Time to move on to Day 2 cloud operations

#aws #devops #cloud #softwareengineering

Anyone who has been following my past content on social media knows that I am a huge advocate for cloud adoption, and I have been focusing on various topics related to cloud in the past almost a decade.

While organizations taking their first steps using the public cloud or rushing into the public cloud, they are making a lot of mistakes, to name a few:

Failing to understand why are they using the cloud in the first place, and what value the public cloud can bring to their business
Bringing legacy data center mindset and practices and trying to implement them in the public cloud, which results in inefficiencies
Not embedding cost as part of architecture decisions, which results in high cloud usage costs

In this post, we will focus on the next steps in embracing the public cloud, or what is sometimes referred to as Day 2 cloud operations.

What do all those dates mean?

When compared to software engineering, Day 0 is known as the design phase. You collect requirements for moving an application to the cloud, or for developing a new application in the cloud.

Day 1 in cloud operations is where most organizations are stuck. They begin migrating several applications to the cloud, deploying some workloads directly into cloud environments, and perhaps even running the first production applications for several months, or even a year or two. This is the phase where development and DevOps teams are still debating about selecting the most appropriate infrastructure (VMs, containers, perhaps even Serverless, managed vs. self-managed services, etc.)

Day 2 in cloud operations is where things are getting interesting. Teams begin to realize the ongoing cost of services, the amount of effort required to deploy and maintain workloads manually, security aspects in cloud environments, and various troubleshooting and monitoring of production incidents.

What does Day 2 cloud operations mean?

------------------------------------------------

According to the post on Day 2 cloud operations, which phase is Day 0 known as when compared to software engineering?

------------------------------------------------

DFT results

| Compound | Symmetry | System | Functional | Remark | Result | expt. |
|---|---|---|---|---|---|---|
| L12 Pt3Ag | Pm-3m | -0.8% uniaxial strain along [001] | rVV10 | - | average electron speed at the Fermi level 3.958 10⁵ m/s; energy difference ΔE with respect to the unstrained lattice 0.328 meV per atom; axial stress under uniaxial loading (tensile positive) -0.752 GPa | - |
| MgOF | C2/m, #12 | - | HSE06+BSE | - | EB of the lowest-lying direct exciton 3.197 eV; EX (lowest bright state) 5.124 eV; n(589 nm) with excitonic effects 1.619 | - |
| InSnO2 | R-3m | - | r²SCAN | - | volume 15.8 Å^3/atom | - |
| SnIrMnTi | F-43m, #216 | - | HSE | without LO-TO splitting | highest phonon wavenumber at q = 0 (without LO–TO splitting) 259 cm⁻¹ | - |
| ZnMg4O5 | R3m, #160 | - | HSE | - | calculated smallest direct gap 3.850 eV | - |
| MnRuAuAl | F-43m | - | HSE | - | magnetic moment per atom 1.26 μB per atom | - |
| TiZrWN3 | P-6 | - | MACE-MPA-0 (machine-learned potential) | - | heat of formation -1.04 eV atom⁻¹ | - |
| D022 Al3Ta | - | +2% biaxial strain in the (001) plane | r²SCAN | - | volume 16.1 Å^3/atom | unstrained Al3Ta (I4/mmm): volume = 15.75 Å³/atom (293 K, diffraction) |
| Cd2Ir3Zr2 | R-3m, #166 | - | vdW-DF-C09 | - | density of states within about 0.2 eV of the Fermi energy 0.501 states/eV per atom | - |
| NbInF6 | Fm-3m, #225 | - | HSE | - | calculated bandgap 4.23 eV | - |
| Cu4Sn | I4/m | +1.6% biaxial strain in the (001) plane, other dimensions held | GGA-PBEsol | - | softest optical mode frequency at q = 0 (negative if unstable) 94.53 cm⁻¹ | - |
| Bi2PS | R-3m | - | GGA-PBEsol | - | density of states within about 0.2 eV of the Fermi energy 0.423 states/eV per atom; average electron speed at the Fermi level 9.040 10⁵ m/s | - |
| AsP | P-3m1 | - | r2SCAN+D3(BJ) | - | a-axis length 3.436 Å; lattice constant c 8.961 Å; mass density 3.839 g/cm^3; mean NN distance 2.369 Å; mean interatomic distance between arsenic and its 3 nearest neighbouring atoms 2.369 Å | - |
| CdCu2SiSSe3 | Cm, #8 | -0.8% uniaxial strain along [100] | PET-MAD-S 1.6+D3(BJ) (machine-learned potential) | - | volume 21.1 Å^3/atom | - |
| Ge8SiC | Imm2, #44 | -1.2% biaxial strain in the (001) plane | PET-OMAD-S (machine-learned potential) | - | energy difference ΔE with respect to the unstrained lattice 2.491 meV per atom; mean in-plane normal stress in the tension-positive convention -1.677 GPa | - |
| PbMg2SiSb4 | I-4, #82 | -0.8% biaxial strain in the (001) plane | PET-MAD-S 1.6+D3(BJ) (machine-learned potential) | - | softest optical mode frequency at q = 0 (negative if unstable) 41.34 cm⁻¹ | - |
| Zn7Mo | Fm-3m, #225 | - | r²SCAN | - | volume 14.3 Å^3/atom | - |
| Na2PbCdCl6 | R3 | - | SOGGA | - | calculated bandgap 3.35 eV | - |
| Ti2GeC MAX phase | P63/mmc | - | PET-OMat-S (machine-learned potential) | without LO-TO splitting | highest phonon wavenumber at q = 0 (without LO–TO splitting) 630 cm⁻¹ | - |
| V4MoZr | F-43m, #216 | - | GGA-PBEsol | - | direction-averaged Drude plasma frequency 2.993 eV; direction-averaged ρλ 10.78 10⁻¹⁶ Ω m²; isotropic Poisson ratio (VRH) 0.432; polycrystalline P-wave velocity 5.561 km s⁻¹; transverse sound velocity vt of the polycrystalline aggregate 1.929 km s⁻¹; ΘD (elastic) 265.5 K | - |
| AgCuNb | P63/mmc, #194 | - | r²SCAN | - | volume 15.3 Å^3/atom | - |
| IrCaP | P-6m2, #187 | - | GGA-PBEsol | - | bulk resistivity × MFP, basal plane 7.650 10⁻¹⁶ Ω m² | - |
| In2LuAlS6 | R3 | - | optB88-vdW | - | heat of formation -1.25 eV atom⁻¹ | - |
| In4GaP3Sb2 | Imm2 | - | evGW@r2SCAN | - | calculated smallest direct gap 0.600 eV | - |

------------------------------------------------

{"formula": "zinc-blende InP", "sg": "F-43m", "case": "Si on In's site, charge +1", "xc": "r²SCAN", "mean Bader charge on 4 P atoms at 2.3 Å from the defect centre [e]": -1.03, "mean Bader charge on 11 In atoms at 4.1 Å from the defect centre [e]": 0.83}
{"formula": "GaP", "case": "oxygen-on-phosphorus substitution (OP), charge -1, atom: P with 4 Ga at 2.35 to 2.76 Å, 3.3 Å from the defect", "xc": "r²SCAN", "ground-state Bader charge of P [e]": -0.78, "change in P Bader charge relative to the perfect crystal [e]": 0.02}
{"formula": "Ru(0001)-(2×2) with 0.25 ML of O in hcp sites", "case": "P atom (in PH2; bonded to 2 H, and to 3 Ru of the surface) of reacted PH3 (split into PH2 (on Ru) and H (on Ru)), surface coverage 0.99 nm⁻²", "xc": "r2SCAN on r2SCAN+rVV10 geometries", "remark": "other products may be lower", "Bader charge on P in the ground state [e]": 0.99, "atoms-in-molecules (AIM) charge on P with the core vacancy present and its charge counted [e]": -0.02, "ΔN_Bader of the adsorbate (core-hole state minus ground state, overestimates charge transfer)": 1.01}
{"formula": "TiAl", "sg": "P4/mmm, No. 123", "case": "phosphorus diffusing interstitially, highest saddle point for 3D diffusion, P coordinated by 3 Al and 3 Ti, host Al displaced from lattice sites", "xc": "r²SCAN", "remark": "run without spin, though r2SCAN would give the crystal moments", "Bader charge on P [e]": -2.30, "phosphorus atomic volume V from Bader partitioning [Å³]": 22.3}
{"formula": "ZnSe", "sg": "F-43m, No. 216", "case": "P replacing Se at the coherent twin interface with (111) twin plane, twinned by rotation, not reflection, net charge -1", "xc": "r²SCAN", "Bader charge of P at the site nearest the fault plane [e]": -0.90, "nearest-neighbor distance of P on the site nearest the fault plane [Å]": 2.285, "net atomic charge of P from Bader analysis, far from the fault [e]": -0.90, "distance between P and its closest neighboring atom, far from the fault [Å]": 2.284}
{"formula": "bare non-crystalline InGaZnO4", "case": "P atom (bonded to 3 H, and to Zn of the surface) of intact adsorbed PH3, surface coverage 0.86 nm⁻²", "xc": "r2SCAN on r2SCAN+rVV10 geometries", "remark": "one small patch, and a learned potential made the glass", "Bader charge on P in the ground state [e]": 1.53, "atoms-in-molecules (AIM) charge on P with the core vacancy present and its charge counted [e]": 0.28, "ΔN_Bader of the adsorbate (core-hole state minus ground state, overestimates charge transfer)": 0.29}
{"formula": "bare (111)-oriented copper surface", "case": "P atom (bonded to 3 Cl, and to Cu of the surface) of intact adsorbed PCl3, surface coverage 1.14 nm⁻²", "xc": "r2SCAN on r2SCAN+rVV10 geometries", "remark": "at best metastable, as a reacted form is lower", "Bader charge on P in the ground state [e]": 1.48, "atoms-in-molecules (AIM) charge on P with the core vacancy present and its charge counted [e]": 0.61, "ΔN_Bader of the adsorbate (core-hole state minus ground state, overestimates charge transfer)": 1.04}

------------------------------------------------

**Task solution:** The design phase.